| Text shown |
'''

For conducting the review and reporting the findings, the PRISMA 2020 guideline for reporting systematic review was adopted (Page et al., 2021). PRISMA 2020 provides a step-by-step procedure and is divided into different stages, such as identification, screening, and inclusion, making it easier to gather resources. The initial phase involved searching and identifying resources using keyword searches across bibliographic databases including Springer, Emerald, SAGE, and DOAJ. Table 1 presents an overview of and the corresponding number of articles retrieved. Theses, deemed foundational for the paper, were also considered. A preliminary pool of 4,805 research articles was compiled, inclusive of keywords specified in Table 1, such as "Meme," "Meme theory," "Memetics," and "Meme marketing." Only open-accessed and peer-reviewed papers within the timeframe spanning from the 1960s to 2023 were included.

Table 1

Word search results on different databases

Word search Emerald Springer DOAJ SAGE
Meme 1000 781 614 335
"Meme" + " theory" 20 781 35 7
memetics 0 2 0 3
"Meme" + "marketing" 850 369 6 2

Source: authors' own work.

Once the articles had been identified, all the references of the identified articles were imported into Mendeley software. Duplicate records were removed from the pool of articles created, using the "check for duplicates" option in the tool menu in the Mendeley software. This reduced our article count to 2,829. In the next step of screening, few inclusion and exclusion criteria were used for filtering out the relevant papers. These criteria are mentioned in Table 2.

Table 2

Inclusion and exclusion criteria

Inclusion criteria Exclusion criteria
  • Studies on the topic, suggesting future research areas.

'''

| Problem |
Using the review methods text above, say whether each statement agrees with it: (a) Duplicate records were removed with a feature of the Mendeley software. (b) Only papers published after 2000 were included. (c) Theses were left out of the search. For each, answer yes or no and quote the words of the text that decide it.

| Recorded information |
'''

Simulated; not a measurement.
{"series": "Ni in elemental metals, between the sites", "what_changes": "the host", "about": "These values are gathered from the members' own records, and the series may have further members that aren't given here. A pair of members is compared in the methods that have both. The methods disagree on it if two put it in opposite orders, each by more than any stated margin, and it's otherwise too close to tell if one is within that margin. Signs are counted likewise. A percentage is null where the mean size is within the margin. Agreement between methods doesn't show that they're right.", "quantities": [{"quantity": "the solution energy from the guest's element, in eV", "methods_and_checks": [{"for": ["V"], "about": "The other methods are single points. These solution energies haven't been checked against measurements."}, {"for": ["Zr", "Ta"], "about": "Calculated in the DFT code at 0 K, at r²SCAN's structures, which began from a learned potential's search. The other methods are single points. These solution energies haven't been checked against measurements."}], "members": [{"member": "V"}, {"member": "Zr", "r²SCAN": 0.75, "PBEsol": 0.66, "RPBE": 0.7, "optB86b-vdW": 0.65}, {"member": "Ta", "r²SCAN": 2.4, "PBEsol": 2.69, "RPBE": 2.42, "optB86b-vdW": 2.6}]}, {"quantity": "the migration barrier as an interstitial, along the easiest direction, in eV", "methods_and_checks": [{"for": ["V"], "about": "The other methods are single points. Fast diffusers' activation energies in Ti and Zr were on average 24% off the measured ones. That misses our mark for the values."}, {"for": ["Zr", "Ta"], "about": "Calculated in the DFT code at 0 K, at r²SCAN's structures, which began from a learned potential's search. The other methods are single points. Fast diffusers' activation energies in Ti and Zr were on average 24% off the measured ones. That misses our mark for the values."}], "members": [{"member": "V"}, {"member": "Zr", "r²SCAN": 0.29, "PBEsol": 0.27, "RPBE": 0.31, "optB86b-vdW": 0.28}, {"member": "Ta", "r²SCAN": 0.07, "PBEsol": 0.07, "RPBE": 0.07, "optB86b-vdW": 0.07}]}]}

'''

| Solved problem |
(a) Yes: "using the "check for duplicates" option in the tool menu in the Mendeley software"
(b) No: "within the timeframe spanning from the 1960s to 2023"
(c) No: "Theses, deemed foundational for the paper, were also considered."